> _WORK REQUEST_
Go through the entries, filter for the word "Cmcm", and copy every line that has it.

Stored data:

—————

{"compound": "Ti₃CBi", "space_group": "Cmcm", "method": "r2SCAN+rVV10", "atomic volume [Å³ per atom]": 16}
{"compound": "Sc₁₂AlSe₁₆", "space_group": "P2/m", "method": "r2SCAN meta-GGA", "atomic volume [Å³ per atom]": 22}
{"compound": "Er2RhAs2", "space_group": "P63/mmc", "method": "r2SCAN+rVV10", "atomic volume [Å³ per atom]": 20}
{"compound": "NaLi₂Mg₂Hf₄B₁₀", "space_group": "P3m1", "method": "r2SCAN meta-GGA", "atomic volume [Å³ per atom]": 13}
{"compound": "Ba₃Ta₄O₁₂", "space_group": "P4/mmm", "method": "r2SCAN meta-GGA", "atomic volume [Å³ per atom]": 14}
{"compound": "Tl3CaHgTa3O14", "space_group": "R-3m", "method": "r2SCAN+rVV10", "atomic volume [Å³ per atom]": 13}
{"compound": "ZrGe2", "space_group": "Cmcm", "measured": "volume 17.78 Å³/atom (diffraction)", "method": "r2SCAN meta-GGA", "atomic volume [Å³ per atom]": 18}
{"compound": "Ta₂NbCdP₂S₂", "space_group": "Pmn2₁", "method": "r2SCAN meta-GGA", "atomic volume [Å³ per atom]": 18}
{"compound": "NaLi₂Ga₂O₃(BO₃)", "space_group": "Cmc2₁", "method": "r2SCAN+rVV10", "atomic volume [Å³ per atom]": 11}
{"compound": "MgTe2O5", "space_group": "P42/nbc", "measured": "MgTe2O5 (Pbcn): volume 14.44 Å³/atom (295 K, diffraction)", "method": "r2SCAN meta-GGA", "atomic volume [Å³ per atom]": 15}
{"compound": "IrSbP", "space_group": "P2₁3", "method": "r2SCAN+rVV10", "atomic volume [Å³ per atom]": 18}
{"compound": "Ni5SnSi", "space_group": "P4/mmm", "method": "r2SCAN meta-GGA", "atomic volume [Å³ per atom]": 12}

Computed values

- orthorhombic Pd4Au5 intermetallic (Immm), (001) facet, t_film = 11.9 Å: EAM (force field) surface energy 1.35 J/m²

—————

> _RESULT OF THE EXERCISE_
{"compound": "Ti₃CBi", "space_group": "Cmcm", "method": "r2SCAN+rVV10", "atomic volume [Å³ per atom]": 16}
{"compound": "ZrGe2", "space_group": "Cmcm", "measured": "volume 17.78 Å³/atom (diffraction)", "method": "r2SCAN meta-GGA", "atomic volume [Å³ per atom]": 18}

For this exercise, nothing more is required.